> **Task statement**:
Set down exactly the lines of the listing below, please, beginning with the first and ending with the line that holds "LiTlSe2 in I-42d, (110)".

----------

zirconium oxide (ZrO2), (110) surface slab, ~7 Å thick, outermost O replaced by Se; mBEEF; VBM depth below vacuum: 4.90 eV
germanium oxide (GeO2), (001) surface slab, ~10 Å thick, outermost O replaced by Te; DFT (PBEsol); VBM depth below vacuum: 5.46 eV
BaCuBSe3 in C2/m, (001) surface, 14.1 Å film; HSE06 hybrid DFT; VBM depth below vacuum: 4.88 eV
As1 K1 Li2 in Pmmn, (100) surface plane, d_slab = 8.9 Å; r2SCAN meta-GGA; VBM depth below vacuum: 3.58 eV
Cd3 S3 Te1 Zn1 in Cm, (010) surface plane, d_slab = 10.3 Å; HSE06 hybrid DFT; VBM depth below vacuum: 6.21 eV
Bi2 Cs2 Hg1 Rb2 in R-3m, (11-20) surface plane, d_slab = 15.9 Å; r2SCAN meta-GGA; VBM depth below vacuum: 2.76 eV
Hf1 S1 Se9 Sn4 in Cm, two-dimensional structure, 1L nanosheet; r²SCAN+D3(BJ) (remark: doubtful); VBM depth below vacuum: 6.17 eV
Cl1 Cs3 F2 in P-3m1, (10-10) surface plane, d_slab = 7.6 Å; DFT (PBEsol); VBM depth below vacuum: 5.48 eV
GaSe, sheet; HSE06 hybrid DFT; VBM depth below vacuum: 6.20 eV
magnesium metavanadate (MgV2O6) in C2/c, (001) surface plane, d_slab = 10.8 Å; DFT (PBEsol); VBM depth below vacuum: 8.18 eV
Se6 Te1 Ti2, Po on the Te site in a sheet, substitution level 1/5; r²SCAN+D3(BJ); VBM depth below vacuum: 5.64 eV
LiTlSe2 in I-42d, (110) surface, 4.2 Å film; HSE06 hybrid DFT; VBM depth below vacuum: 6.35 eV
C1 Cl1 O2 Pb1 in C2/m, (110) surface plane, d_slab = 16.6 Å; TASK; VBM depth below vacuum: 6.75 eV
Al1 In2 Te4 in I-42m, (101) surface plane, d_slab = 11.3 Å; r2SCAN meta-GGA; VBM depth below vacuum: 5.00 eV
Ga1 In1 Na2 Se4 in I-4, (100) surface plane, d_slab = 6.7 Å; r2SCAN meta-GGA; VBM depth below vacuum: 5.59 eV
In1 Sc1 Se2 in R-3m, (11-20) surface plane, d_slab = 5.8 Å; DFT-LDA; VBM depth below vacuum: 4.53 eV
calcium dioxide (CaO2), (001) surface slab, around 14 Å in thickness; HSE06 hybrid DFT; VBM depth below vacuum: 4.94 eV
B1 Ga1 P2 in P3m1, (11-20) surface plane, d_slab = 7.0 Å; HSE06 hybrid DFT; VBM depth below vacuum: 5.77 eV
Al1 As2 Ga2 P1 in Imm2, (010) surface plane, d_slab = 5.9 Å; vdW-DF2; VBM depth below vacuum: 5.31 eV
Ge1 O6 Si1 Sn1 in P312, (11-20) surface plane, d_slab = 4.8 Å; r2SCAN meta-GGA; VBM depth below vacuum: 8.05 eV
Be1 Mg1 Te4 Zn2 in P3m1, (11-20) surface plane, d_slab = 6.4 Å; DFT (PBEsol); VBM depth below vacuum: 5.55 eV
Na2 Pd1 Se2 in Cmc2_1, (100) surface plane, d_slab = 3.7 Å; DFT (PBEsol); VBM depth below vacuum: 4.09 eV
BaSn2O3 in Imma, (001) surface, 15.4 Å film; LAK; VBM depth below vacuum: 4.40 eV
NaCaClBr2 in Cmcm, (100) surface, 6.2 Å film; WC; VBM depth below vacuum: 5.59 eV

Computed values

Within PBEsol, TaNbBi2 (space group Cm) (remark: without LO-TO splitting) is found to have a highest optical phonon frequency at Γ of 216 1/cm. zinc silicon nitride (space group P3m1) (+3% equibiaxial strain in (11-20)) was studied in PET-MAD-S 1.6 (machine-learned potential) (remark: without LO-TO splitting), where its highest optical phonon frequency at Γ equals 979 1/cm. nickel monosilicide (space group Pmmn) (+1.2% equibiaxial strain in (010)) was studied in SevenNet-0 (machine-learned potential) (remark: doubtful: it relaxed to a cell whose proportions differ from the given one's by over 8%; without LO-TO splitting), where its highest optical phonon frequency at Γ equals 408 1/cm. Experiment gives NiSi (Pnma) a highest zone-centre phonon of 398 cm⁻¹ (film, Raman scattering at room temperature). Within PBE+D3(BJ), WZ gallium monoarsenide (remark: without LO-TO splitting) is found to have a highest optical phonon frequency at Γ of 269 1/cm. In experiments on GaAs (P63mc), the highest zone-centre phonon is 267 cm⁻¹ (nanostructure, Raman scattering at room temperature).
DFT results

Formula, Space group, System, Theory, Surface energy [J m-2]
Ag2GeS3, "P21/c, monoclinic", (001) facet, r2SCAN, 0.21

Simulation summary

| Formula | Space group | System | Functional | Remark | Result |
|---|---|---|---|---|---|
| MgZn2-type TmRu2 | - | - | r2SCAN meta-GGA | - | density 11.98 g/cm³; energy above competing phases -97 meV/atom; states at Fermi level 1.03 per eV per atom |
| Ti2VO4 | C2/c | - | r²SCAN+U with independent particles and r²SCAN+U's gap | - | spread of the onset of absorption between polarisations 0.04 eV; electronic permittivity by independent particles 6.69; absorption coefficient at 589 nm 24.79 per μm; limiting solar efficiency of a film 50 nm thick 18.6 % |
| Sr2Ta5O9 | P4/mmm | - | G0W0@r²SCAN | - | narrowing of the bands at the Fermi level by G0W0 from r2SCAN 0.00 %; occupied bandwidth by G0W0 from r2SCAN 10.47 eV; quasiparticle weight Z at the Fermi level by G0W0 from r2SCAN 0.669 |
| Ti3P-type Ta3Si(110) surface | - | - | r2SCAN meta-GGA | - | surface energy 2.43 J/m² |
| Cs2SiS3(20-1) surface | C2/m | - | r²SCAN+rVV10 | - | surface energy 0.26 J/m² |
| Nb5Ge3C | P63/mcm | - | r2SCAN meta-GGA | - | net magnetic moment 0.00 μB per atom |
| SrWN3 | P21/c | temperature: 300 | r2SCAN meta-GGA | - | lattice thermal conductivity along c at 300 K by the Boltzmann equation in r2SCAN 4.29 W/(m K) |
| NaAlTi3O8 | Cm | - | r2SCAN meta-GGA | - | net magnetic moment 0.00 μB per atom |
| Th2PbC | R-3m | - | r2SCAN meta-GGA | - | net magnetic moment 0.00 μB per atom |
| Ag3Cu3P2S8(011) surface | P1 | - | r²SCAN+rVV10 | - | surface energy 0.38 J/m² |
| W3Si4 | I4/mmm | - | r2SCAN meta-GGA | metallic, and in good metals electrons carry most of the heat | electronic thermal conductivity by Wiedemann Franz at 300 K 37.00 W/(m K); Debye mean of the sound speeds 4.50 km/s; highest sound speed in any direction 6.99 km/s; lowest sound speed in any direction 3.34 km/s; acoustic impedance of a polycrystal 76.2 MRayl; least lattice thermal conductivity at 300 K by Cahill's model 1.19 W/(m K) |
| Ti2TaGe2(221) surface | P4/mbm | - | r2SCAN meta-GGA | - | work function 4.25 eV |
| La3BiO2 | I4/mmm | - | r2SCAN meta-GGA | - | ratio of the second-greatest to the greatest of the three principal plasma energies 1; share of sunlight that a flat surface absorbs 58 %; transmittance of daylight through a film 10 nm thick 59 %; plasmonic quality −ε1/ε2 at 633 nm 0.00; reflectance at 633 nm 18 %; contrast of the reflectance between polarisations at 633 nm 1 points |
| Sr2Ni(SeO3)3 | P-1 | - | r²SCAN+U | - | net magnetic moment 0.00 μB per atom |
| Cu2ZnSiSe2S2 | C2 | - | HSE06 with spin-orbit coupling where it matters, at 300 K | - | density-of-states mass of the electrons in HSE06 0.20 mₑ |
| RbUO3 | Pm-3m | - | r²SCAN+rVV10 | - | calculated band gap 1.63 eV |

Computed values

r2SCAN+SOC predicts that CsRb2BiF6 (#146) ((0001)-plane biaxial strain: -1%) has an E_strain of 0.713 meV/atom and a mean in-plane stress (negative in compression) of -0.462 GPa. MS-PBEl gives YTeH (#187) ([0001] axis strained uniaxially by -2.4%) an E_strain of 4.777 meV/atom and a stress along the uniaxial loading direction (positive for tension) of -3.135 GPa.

----------

> **Answer section**:
zirconium oxide (ZrO2), (110) surface slab, ~7 Å thick, outermost O replaced by Se; mBEEF; VBM depth below vacuum: 4.90 eV
germanium oxide (GeO2), (001) surface slab, ~10 Å thick, outermost O replaced by Te; DFT (PBEsol); VBM depth below vacuum: 5.46 eV
BaCuBSe3 in C2/m, (001) surface, 14.1 Å film; HSE06 hybrid DFT; VBM depth below vacuum: 4.88 eV
As1 K1 Li2 in Pmmn, (100) surface plane, d_slab = 8.9 Å; r2SCAN meta-GGA; VBM depth below vacuum: 3.58 eV
Cd3 S3 Te1 Zn1 in Cm, (010) surface plane, d_slab = 10.3 Å; HSE06 hybrid DFT; VBM depth below vacuum: 6.21 eV
Bi2 Cs2 Hg1 Rb2 in R-3m, (11-20) surface plane, d_slab = 15.9 Å; r2SCAN meta-GGA; VBM depth below vacuum: 2.76 eV
Hf1 S1 Se9 Sn4 in Cm, two-dimensional structure, 1L nanosheet; r²SCAN+D3(BJ) (remark: doubtful); VBM depth below vacuum: 6.17 eV
Cl1 Cs3 F2 in P-3m1, (10-10) surface plane, d_slab = 7.6 Å; DFT (PBEsol); VBM depth below vacuum: 5.48 eV
GaSe, sheet; HSE06 hybrid DFT; VBM depth below vacuum: 6.20 eV
magnesium metavanadate (MgV2O6) in C2/c, (001) surface plane, d_slab = 10.8 Å; DFT (PBEsol); VBM depth below vacuum: 8.18 eV
Se6 Te1 Ti2, Po on the Te site in a sheet, substitution level 1/5; r²SCAN+D3(BJ); VBM depth below vacuum: 5.64 eV
LiTlSe2 in I-42d, (110) surface, 4.2 Å film; HSE06 hybrid DFT; VBM depth below vacuum: 6.35 eV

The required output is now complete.